What is a reasonable equity split where two people have been working separately on a similar tech idea and are now looking to join forces. These individuals are friends. Despite both working tirelessly on their respective apps, and investing heavily, one has made more progress on the app and has achieved a fit for purpose ready to launch early version. She is inviting the other to join her for an equity stake in the combined business. The friend brings distinct skills and will be pivotal in developing a second market for the app (which is where she has been focussing her efforts). Both share a similar vision for the product, and passion.
The venture is pre-revenue (it hasn't officially been launched yet, and there are no customers), and pre-investment.
Is it reasonable to offer a 80/20 split?
Or is it fairer to offer higher for the person being invited?
When talking founders, the best default starting point is an equal split of equity (50/50 in your case). While I think your situation merits considering something besides 50/50, there are two items that I think ought to still push it back to 50/50, or at least closer than 80/20.
The first thing is, it sounds like the new person is a non-technical person and the technical side is effectively complete. Which means that the non-technical person still has their work cut out for them. They'll still be doing enough work -- likely enough to justify 50% of the equity.
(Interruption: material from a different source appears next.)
Relaxed crystal structures

Bi2Se3 (C2/m), relaxed in r2SCAN+rVV10:
{"group": "C2/m", "cell": {"a": 14.418, "b": 8.293, "c": 10.325, "beta": 90.37}, "sites": [["Bi", "4i", 0.7497, 0, 0.0144], ["Bi", "4i", 0.9158, 0, 0.3481], ["Bi", "8j", 0.6642, 0.249, 0.3158], ["Se", "4i", 0.5838, 0, 0.162], ["Se", "4i", 0.0817, 0, 0.1641], ["Se", "8j", 0.831, 0.2503, 0.1684], ["Se", "4i", 0.7509, 0, 0.4997], ["Se", "4h", 0.5, 0.2515, 0.5]]}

The second point that I want to mention is that you can still split equity at 50/50, and have each person's shares vest differently. Founders often have their equity vest over a period of four years (or something like that) with a one year cliff (they get nothing until they complete their first full year). If founder #1 has been working on the project for a year already, they could just start 1 year into the vesting process, while founder #2 is starting at the beginning. In four years when both founders are fully vested, the fact that you started at different times will mean practically nothing.
50/50 may not be the only option, but 80/20 seems like a bad deal for founder #2 to me.